Search code examples
pythonnumpyscipydistribution

Converting np.random.logistic to scipy.stats.fisk


I cannot figure out how to convert np.random.logistic to scipy.stats.fisk, here's my code:

import numpy as np
import numpy.random as npr
import scipy.stats as ss
import matplotlib.pyplot as plt

SEED = 1337
SIZE = 1_000_000
Generator = npr.default_rng(seed=SEED)
PARAMS = {
    "loc": 0,
    "scale": 1
}
n = Generator.logistic(
    loc=PARAMS['loc'],
    scale=PARAMS['scale'],
    size=SIZE,
)
ns = np.exp(n)
s = ss.fisk(
    c=1/PARAMS['scale'],
    scale=np.exp(PARAMS['loc']),
).rvs(
    random_state=SEED,
    size=SIZE,
)

Reading from the scipy doc, Suppose n is a logistic random variable with location loc and scale scale. Then ns=np.exp(n) is a Fisk (log-logistic) random variable with scale=np.exp(l) and shape c=1/scale.

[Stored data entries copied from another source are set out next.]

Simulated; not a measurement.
{"series": "The residual resistivity of Ru (hcp) with B between the sites", "what_changes": "their number", "about": "These values are gathered from the members' own records, and the series may have further members that aren't given here. A pair of members is compared in the methods that have both. The methods disagree on it if two put it in opposite orders, each by more than any stated margin, and it's otherwise too close to tell if one is within that margin. Signs are counted likewise. A percentage is null where the mean size is within the margin. Agreement between methods doesn't show that they're right.", "quantities": [{"quantity": "the residual resistivity, in µΩ·cm", "methods_and_checks": ["The Kubo–Greenwood formula on plane-wave DFT in VASP, with our own extrapolation from an added scattering rate η to none, in three random supercells of about 200 sites, with their atoms at rest after relaxations by a learned potential and then PBEsol. That potential alone chose the place between the sites. The cells' scatter leaves a value unsure by several per cent or more, in all the methods alike, so close members' order is unsure. We didn't calculate whether a crystal would hold so much disorder. We compared about 250 of our results with about 3 defects for each 100 sites, in PBEsol, with the dilute limit by another method and program, which they needn't match exactly. In hosts with ample carriers, 186 defects with no spin gave a median of 0.97 times that limit, with four fifths between 0.67 and 1.26 times, and all between 0.3 and 2.5. Another 26 weak scatterers, whose limit is under 5 µΩ·cm, gave 0.8 to 2.3 times, and seven with moments 0.9 to 1.5. In semimetals and other hosts with few carriers, 30 gave 0.2 to 3.4 times. That leaves out the cases that we call unresolved, and no larger amount was compared. The functionals share these errors, so their spread is no bound on them. Its check against measurements still lacks three alloys of nickel. On the other 18 crystals, with 2 to 26% of vacancies or solutes, r²SCAN was off by a factor of 1.33 on average, where our limit for passing is 1.35. It gave 0.6 to 1.3 times the measured value, but 3.5 times for one nitride whose perfect crystal is unstable. It put in the right order all nine pairs that differ only in amount, and whose measured values differ by over 20%. None had interstitials or exchanged atoms, and none was of NiAl, TiN, Ru, Mo, Rh or Ir."], "members": [{"member": "3.1 for each 100 of all its sites", "r²SCAN": 8.1, "PBEsol": 8.0, "LDA": 8.0}, {"member": "6.2 for each 100 of all its sites", "r²SCAN": 17.9, "PBEsol": 17.9, "LDA": 17.8}, {"member": "12.0 for each 100 of all its sites", "r²SCAN": 39.4, "PBEsol": 39.0, "LDA": 38.9}], "agreement": {"margin": 2.0, "all methods": {"on_each_member's_sign": {"agree": 3, "disagree": 0}, "on_each_pair's_order": {"agree": 3, "disagree": 0}}, "PBEsol against r²SCAN": {"on_each_member's_sign": {"agree": 3, "disagree": 0}, "on_each_pair's_order": {"agree": 3, "disagree": 0}, "mean_difference": -0.167, "mean_absolute_difference_as_percent_of_the_mean_size": 0.8, "mean_absolute_difference_in_changes_between_members_as_percent_of_their_mean_size": 1.3}, "LDA against r²SCAN": {"on_each_member's_sign": {"agree": 3, "disagree": 0}, "on_each_pair's_order": {"agree": 3, "disagree": 0}, "mean_difference": -0.233, "mean_absolute_difference_as_percent_of_the_mean_size": 1.1, "mean_absolute_difference_in_changes_between_members_as_percent_of_their_mean_size": 1.3}}}]}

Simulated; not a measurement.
{"formula": "Rb", "space_group": "Im-3m", "property": "relaxed structure and ground state", "method": {"name": "rVV10", "program": "VASP 6.6.1", "in_general": "The crystal is relaxed with density functional theory in VASP, a plane-wave PAW code, using rVV10, a nonlocal van der Waals functional, with spin. DFT starts from a learned potential's guess (PET-MAD or PET-OMat) where that lies near the starting structure, and from the starting structure too where the guess goes far. A few collinear magnetic orders are tried wherever a moment survives, and the relaxation keeps the starting symmetry unless such an order lowers it. All this is at 0 K, for perfectly ordered crystals, without zero-point energy, spin–orbit coupling or a Hubbard U. VASP gives the energies, forces and stresses, and our own optimiser moves the atoms and the cell, with the stress corrected for the finite cutoff."}, "structure": {"cell": {"a": 5.47}, "sites": [["Rb", "2a", 0, 0, 0]], "relaxed_in": "rVV10", "starting_structure": "a measured one from the Crystallography Open Database", "before_relaxation": {"space_group": "Im-3m", "cell": {"a": 5.609}, "sites": [["Rb", "2a", 0, 0, 0]]}}, "values": {"volume_Å3_per_atom": 81.85, "density_g_per_cm3": 1.73, "formation_energy_eV_per_atom": 0.0, "band_gap_eV": 0.0, "magnetic_order": "none"}, "measured": ["Measured at 77 K: a = 5.609 Å (Kelly and Pearson, Canadian Journal of Physics, 1955; COD 9012877). The relaxed volume is 7.2% smaller."], "notes_on_the_results": {"notes": ["Relaxed Rb: space group Im-3m, 1 atom in the primitive cell, 81.85 Å³ per atom, 1.73 g/cm³", "Neighbours: Rb has 8 Rb at 4.74 Å [cube].", "Formation energy: 0.000 eV per atom, from bcc Rb (space group Im-3m).", "Magnetism: no moments survive from a start with parallel spins. The first, coarse run had moments, which died in the relaxation.", "Band gap (rVV10): none, so it is a metal. The density of states at the Fermi level, averaged over about 0.1 eV, is 0.90 per eV per atom."]}, "run_times": {"this_calculation": ["VASP, rVV10 single point (1 atom, 4×4×4 k-mesh, spin-polarised, light settings): 9 s on 16 vCPUs (Intel Xeon).", "The learned potential PET-OMat, finite-difference Hessian to precondition DFT's relaxation, 3 runs (1 atom): 9 to 10 s each on 4 vCPUs (Intel Xeon), summing to 29 s.", "VASP, rVV10 relaxation, 3 runs (1 atom): from 39 s (11×11×11 k-mesh, 3 steps) to 2.1 min (8×8×8 k-mesh, spin-polarised, 5 steps) on 16 vCPUs, summing to 4.9 min.", "VASP, rVV10 single point with band energies (1 atom, 9×9×9 k-mesh, bands at 68 k-points): 19 s on 16 vCPUs (Intel Xeon).", "Together these used 88 vCPU-minutes."]}}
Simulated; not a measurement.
{"formula": "GeV4Se8", "space_group": "I-4m2", "property": "electric field gradients and quadrupole couplings", "method": {"name": "r²SCAN", "program": "dft", "known_error": "In our tests on 74 crystals, none a known magnet or with a U, 83 quadrupole couplings lay typically 10% from the measured ones, but small ones can be far off, and in four salts with nearly degenerate d orbitals Fe's Mössbauer splittings were mostly 1.6 to 3 times too large."}, "notes": ["The gradients are for atoms at rest. Vzz is the tensor's principal value of largest size. A coupling is the size of eQVzz/h, for the isotope's tabulated quadrupole moment Q (Stone, IAEA, INDC(NDS)-0833, 2021). A site's number counts its element's sites in the structure's order.", "The gradients are those of the magnetic state, whose order, uneven filling of the orbitals or slight distortion can give a site a gradient or an asymmetry that the structure's symmetry forbids. Where it makes a site's atoms differ, the largest is given. An NQR line leaves out the hyperfine field of that order, which would split it.", "The remaining notes are on the crystal's structure and ground state.", "Without a U, r²SCAN can turn an insulating sulfide or selenide with moments into a metal, as r²SCAN did GaV₄S₈ in our tests, though most such metals had no gap in HSE06 either.", "r²SCAN can give a metal moments that are too large, or that the real one lacks, and can choose the wrong order."], "caution": "Some of these results are doubtful; see the notes after them.", "structure": {"cell": {"a": 7.421, "c": 10.172}, "sites": [["Ge", "2a", 0, 0, 0], ["V", "8i", 0.2261, 0, 0.3982], ["Se", "8i", 0.244, 0, 0.6343], ["Se", "8i", 0.2742, 0, 0.1343]], "relaxed_in": "r²SCAN", "starting_structure": "a calculated one from the Materials Project"}, "values": {"sites": {"Ge": {"Vzz_1e21_V_per_m2": 0.33, "asymmetry": 0.0, "isotope": "73Ge", "quadrupole_coupling_size_MHz": 1.58, "highest_NQR_line_MHz": 0.263}, "V": {"Vzz_1e21_V_per_m2": -2.84, "asymmetry": 0.74, "Vzz_axis": "at 65° to its shortest bond (to Se)", "isotope": "51V", "quadrupole_coupling_size_MHz": 3.56, "highest_NQR_line_MHz": 0.72}, "Se1": {"Vzz_1e21_V_per_m2": -6.36, "asymmetry": 0.44}, "Se2": {"Vzz_1e21_V_per_m2": 30.8, "asymmetry": 0.05}}}, "ground_state": {"method": "r²SCAN", "program": "dft", "energy_above_hull_meV_per_atom": 0, "magnetic_order": "ferromagnetic"}, "notes_on_the_results": {"notes": ["By Löwdin's projections, V's d orbitals hold 3.74 electrons, and dxy + dx²−y² − (dxz + dyz)/2 − dz² is −0.19, with z along the axis of Vzz. These counts move charge from anions to cations, so they compare only between sites with like neighbours, and to about 0.03 electron. A positive imbalance makes Vzz more positive, but uneven p orbitals, which aren't counted, often outweigh it.", "At Ge, Se1 and Se2, a coarser mesh of k-points may change the gradient by up to a quarter, or by 0.04 × 10²¹ V/m² where it is small.", "The remaining notes are on the crystal's structure and ground state.", "The crystal's relaxation began in space group F-43m with 13 atoms in the primitive cell, and didn't keep that symmetry."]}, "run_times": {"this_property": ["r²SCAN single point with electric field gradients, 2 runs (13 atoms, spin-polarised): 40 s (7×7×7 k-mesh) and 56 s (9×9×9 k-mesh) on 16 vCPUs (AMD EPYC).", "r²SCAN single point (13 atoms, 7×7×7 k-mesh, spin-polarised): 53 s on 16 vCPUs (AMD EPYC).", "Together these used 40 vCPU-minutes."]}}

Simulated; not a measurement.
{"formula": "Sr4OBr6", "space_group": "P6_3mc", "property": "band gap under pressure", "method": {"name": "r²SCAN+rVV10, from cells of slightly less and more volume with the shape and atoms relaxed, at 0 K", "program": "dft", "known_error": "In our tests of r²SCAN on nine mostly stiff crystals without moments, the gap's dE/d ln V was on average 1.0 eV from the measured one and its dE/dP 7 meV per GPa, though a soft crystal's error per GPa can be many times that."}, "notes": ["The remaining notes are on the crystal's structure and ground state.", "The gap of a halide in r²SCAN+rVV10 is typically 25 to 35% too narrow, by our tests."], "structure": {"cell": {"a": 9.835, "c": 7.522}, "sites": [["Sr", "2b", "1/3", "2/3", 0], ["Sr", "6c", 0.2002, 0.7998, 0.4135], ["O", "2b", "1/3", "2/3", 0.3138], ["Br", "6c", 0.1372, 0.8628, 0.027], ["Br", "6c", 0.4665, 0.5335, 0.7096]], "relaxed_in": "r²SCAN+rVV10", "starting_structure": "a calculated one from the Materials Project"}, "values": {"gap_slope_with_pressure_meV_per_GPa": 114, "gap_slope_with_log_volume_eV": -4.07, "least_direct_gap_slope_with_log_volume_eV": -4.02, "hydrostatic_bulk_modulus_GPa": 35.8}, "ground_state": {"method": "r²SCAN+rVV10", "program": "dft", "energy_above_hull_meV_per_atom": 0, "band_gap_eV": 5.06, "magnetic_order": "none"}, "notes_on_the_results": {"notes": ["With 2% less and more volume (steps of 0.02 in ln V), and the shape and atoms relaxed, the pressure changes by +0.75 and −0.68 GPa, which is a bulk modulus of 35.8 GPa. Each 1% of volume changes a by 0.30% and c by 0.39%.", "The r²SCAN+rVV10 gap changes by +82 meV when squeezed and by −80 meV when stretched, so dE/d ln V is −4.07 eV and dE/dP is 113.8 meV per GPa.", "The least direct gap changes by +81 meV when squeezed and by −80 meV when stretched, so its dE/d ln V is −4.02 eV and its dE/dP is 112.5 meV per GPa."]}, "run_times": {"this_property": ["r²SCAN+rVV10 relaxation in a fixed cell, 7 runs (22 atoms, 80 k-points): from 11 s (1 step) to 38 s (4 steps) on 16 vCPUs (AMD EPYC), summing to 2.7 min.", "r²SCAN+rVV10 single point with band energies, 3 runs (22 atoms, 3×3×3 k-mesh, bands at 18 k-points): 14 to 16 s each on 16 vCPUs (AMD EPYC), summing to 45 s.", "Together these used 56 vCPU-minutes."]}}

However, plotting n and ns gives completely different distributions. What am I doing wrong?

plt.figure(figsize=(14, 6))

plt.subplot(1, 2, 1)
plt.hist(n, bins=30, density=True, alpha=0.6, color='g', label="n")
plt.title('Logistic Distribution')
plt.xlabel('Value')
plt.ylabel('Frequency')
plt.legend()

plt.subplot(1, 2, 2)
plt.hist(ns, bins=30, density=True, alpha=0.6, color='b', label="ns")
plt.hist(s, bins=30, density=True, alpha=0.6, color='r', label="s")
plt.title('Log-Logistic Distribution')
plt.xlabel('Value')
plt.ylabel('Frequency')
plt.legend()

plt.show()

result of plotting snippet above


Solution

  • If you zoom in on the plots of the Fisk-distributed samples, you will see that they have the same distribution.

    plt.hist(s, range=[0, 25], bins=40, alpha=0.5)
    plt.hist(ns, range=[0, 25], bins=40, alpha=0.5)
    

    enter image description here

    If you fit a fisk distribution to each sample, you'll find that the parameters are as expected.

    ss.fisk.fit(s)
    # (0.9999917101109586, 1.0994749033764006e-06, 1.0004068082206112)
    ss.fisk.fit(ns)
    # (1.0011298825776729, 1.5284376494445832e-06, 0.9973623597025572)
    

    The distribution just has a long tail and therefore can produce some extreme values, which throws off the plots with default range.